Trillium J (The Non-Unconfessionables)captures the premiere of Braxton’s latest four-act opera in a high-definition video documenting the multimedia performance at Roulette in Brooklyn on April 19, 2014 and a four-CD studio recording made the following week. Featuring an all-star cast of twelve vocalists, twelve improvising instrumental soloists and a thirty-seven piece orchestra, along with dancers, interactive video design, full costume and lighting, and moments ranging from a hoe-down square dance to a double-dutch jump-roping crew, Trillium J represents the most complete documentation yet of one of Braxton’s major operatic works. It is also the latest installment in Braxton’s ongoing Trillium Opera Complex System, an ambitious creative endeavor of 36 interlinked acts, comparable in scope to Wagner’s Ring Cycle or Stockhausen’s Licht.

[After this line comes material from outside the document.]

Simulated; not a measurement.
{"formula": "ZrIr4Zn2Sn", "space_group": "P4/mmm", "property": "electric field gradients and quadrupole couplings", "method": {"name": "r²SCAN", "program": "our DFT code", "known_error": "In our tests on 74 crystals, 83 quadrupole couplings of various elements lay typically 10% from the measured ones, and within 25% four times in five, though small ones can be far off."}, "notes": ["The gradients are for atoms at rest. Vzz is the tensor's principal value of largest size. A coupling is the size of eQVzz/h, for the isotope's tabulated quadrupole moment Q (Stone, IAEA, INDC(NDS)-0833, 2021). A site's number counts its element's sites in the structure's order. The gradients are calculated with harder PAW data than usual, which can change the gradients at elements other than Ir by about a tenth.", "Spin–orbit coupling is left out, which can move the gradients at and beside Ir and Sn. In our tests it moved some heavy elements' by next to nothing, and Bi's in Bi₂Se₃ by over half.", "The gradient at Ir is less sure than the known error says. In our repeats of gradients over 0.3 × 10²¹ V/m² that passed our other checks, our DFT code's and VASP's sizes differed by over a quarter at 17 of 48 sites of Ni and 12 of 44 of Ir, against 4% of all others."], "caution": "Some of these results are doubtful; see the notes after them.", "structure": {"cell": {"a": 4.241, "c": 6.864}, "sites": [["Zr", "1a", 0, 0, 0], ["Ir", "4i", 0, 0.5, 0.2558], ["Zn", "1b", 0, 0, 0.5], ["Zn", "1c", 0.5, 0.5, 0], ["Sn", "1d", 0.5, 0.5, 0.5]], "relaxed_in": "r²SCAN", "starting_structure": "a calculated one from the Open Quantum Materials Database"}, "values": {"sites": {"Zr": {"Vzz_1e21_V_per_m2": -2.11, "asymmetry": 0.0, "isotope": "91Zr", "quadrupole_coupling_size_MHz": 8.96, "highest_NQR_line_MHz": 2.69}, "Zn1": {"Vzz_1e21_V_per_m2": -2.75, "asymmetry": 0.0, "isotope": "67Zn", "quadrupole_coupling_size_MHz": 8.1, "highest_NQR_line_MHz": 2.43}, "Zn2": {"Vzz_1e21_V_per_m2": 0.95, "asymmetry": 0.0, "isotope": "67Zn", "quadrupole_coupling_size_MHz": 2.79, "highest_NQR_line_MHz": 0.837}, "Sn": {"Vzz_1e21_V_per_m2": -2.42, "asymmetry": 0.0}}}, "ground_state": {"method": "r²SCAN", "program": "our DFT code", "energy_above_hull_meV_per_atom": 61, "magnetic_order": "none"}, "notes_on_the_results": {"notes": ["By Löwdin's projections, Ir's d orbitals hold 8.28 electrons, and dxy + dx²−y² − (dxz + dyz)/2 − dz² is −0.08, with z along the axis of Vzz. These counts move charge from anions to cations, so they compare only between sites with like neighbours, and to about 0.03 electron. A positive imbalance makes Vzz more positive, but uneven p orbitals, which aren't counted, often outweigh it.", "At Zr, Zn1, Zn2 and Sn, a coarser mesh of k-points may change the gradient by up to a quarter, or by 0.04 × 10²¹ V/m² where it is small."]}, "run_times": {"this_property": ["Our DFT code, r²SCAN single point with electric field gradients (8 atoms, 3,136 k-points, 800 eV cutoff): 34 s on 16 vCPUs (AMD EPYC).", "Our DFT code, r²SCAN single point with electric field gradients (8 atoms, 1,452 k-points, 800 eV cutoff): 85 s on 4 vCPUs (AMD EPYC).", "Our DFT code, r²SCAN single point (8 atoms, 720 k-points): 25 s on 4 vCPUs (AMD EPYC).", "Together these used 16 vCPU-minutes."]}}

On Quintet (Tristano) 2014, Braxton pays tribute to the music and creative community of one of his heroes: the pianist, composer and educator Lennie Tristano (1919–1978). Putting aside his usual saxophones, Braxton takes to the piano, joined by saxophonists Jackson Moore and Andre Vida, bassist Eivind Opsvik and drummer Mike Szekely. In an exhaustively comprehensive overview that covers not just Tristano’s music but the compositions of his colleagues and students like Warne Marsh, Lee Konitz, Sal Mosca and Connie Crothers, the quintet radically re-imagines Tristano’s melodies and structures, the same way Tristano and his peers radically re-imagined the melodies and harmonies of the American songbook tradition. As Kevin Whitehead writes in his liner notes, “None of Anthony’s tributes to jazz heroes have been as extensive as this delve into the works of Tristano and his circle…Time and again these recordings have an uncanny way of evoking the Tristano esthetic, then letting it dissolve into free space, sometimes to be reconstituted, sometimes not.”

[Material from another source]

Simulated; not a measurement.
{"formula": "Ni3AgO", "space_group": "Pm-3m", "property": "Bader charges", "method": {"name": "r²SCAN, with Bader's analysis of the density", "program": "our DFT code", "known_error": "In our tests on over 100 crystals, our DFT code's and VASP's mean charges of an element differed by 0.01 e in the median, and by about 0.3 e at most, in perchlorates, where our DFT code's match a calculation with all the electrons."}, "notes": ["A Bader charge is not an oxidation state: in a salt it's usually smaller, and in an alloy it also counts how the atoms share the space.", "Our own script averages the atoms' charges, and gives any maximum of the density on a bond between two like atoms of a non-metal or metalloid to those atoms.", "Electrons between the atoms, as in an electride, count as an atom's unless the density has a maximum there."], "caution": "The crystal's structure or ground state is in some doubt; see the notes after the results.", "values": {"mean_charges_e": {"Ni": 0.45, "Ag": -0.21, "O": -1.13}, "mean_basin_volumes_Å3": {"Ni": 10.8, "Ag": 16.7, "O": 7.7}}, "structure": {"cell": {"a": 3.842}, "sites": [["Ni", "3c", 0, 0.5, 0.5], ["Ag", "1a", 0, 0, 0], ["O", "1b", 0.5, 0.5, 0.5]], "relaxed_in": "r²SCAN", "starting_structure": "a calculated one from the Alexandria database"}, "ground_state": {"method": "r²SCAN", "program": "our DFT code", "energy_above_hull_meV_per_atom": 305, "magnetic_order": "antiferromagnetic"}, "notes_on_the_results": {"notes": ["The remaining notes are on the crystal's structure and ground state.", "DFT often gives a metal weak moments that the real one lacks, so this one's may not be real.", "In its magnetic order, a distortion strains the crystal by up to 1.9%, which is averaged out in the structure that is given."]}, "run_times": {"this_property": ["Our DFT code, r²SCAN single point with Bader charges (10 atoms, 9×9×9 k-mesh, spin-polarised): 43 s on 16 vCPUs (AMD EPYC)."]}}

3 Compositions (EEMHM) 2011 features the first studio recordings of Braxton’s Echo Echo Mirror House Music—the latest conceptual innovation in Braxton’s five-decade career. With his Ghost Trance Music, Braxton created a framework for his musicians to freely explore his entire compositional output in each concert; with his Diamond Curtain Wall music, he brought his own interactive electronics into his improvisational palette. Now with Echo Echo Mirror House Music, Anthony Braxton brings these ideas to the next level. In this ensemble of longtime collaborators, all the musicians wield iPods in addition to their instruments, while navigating scores that combine cartography and evocative graphic notation, creating a musical tapestry combining live performance and sampled sound from Braxton’s extensive recorded discography. Impeccably recorded at Firehouse 12’s state-of-the-art studio, the music is available in two formats: a traditional three-CD box set and a 5.1 Surround Sound audiophile Blu-ray disc.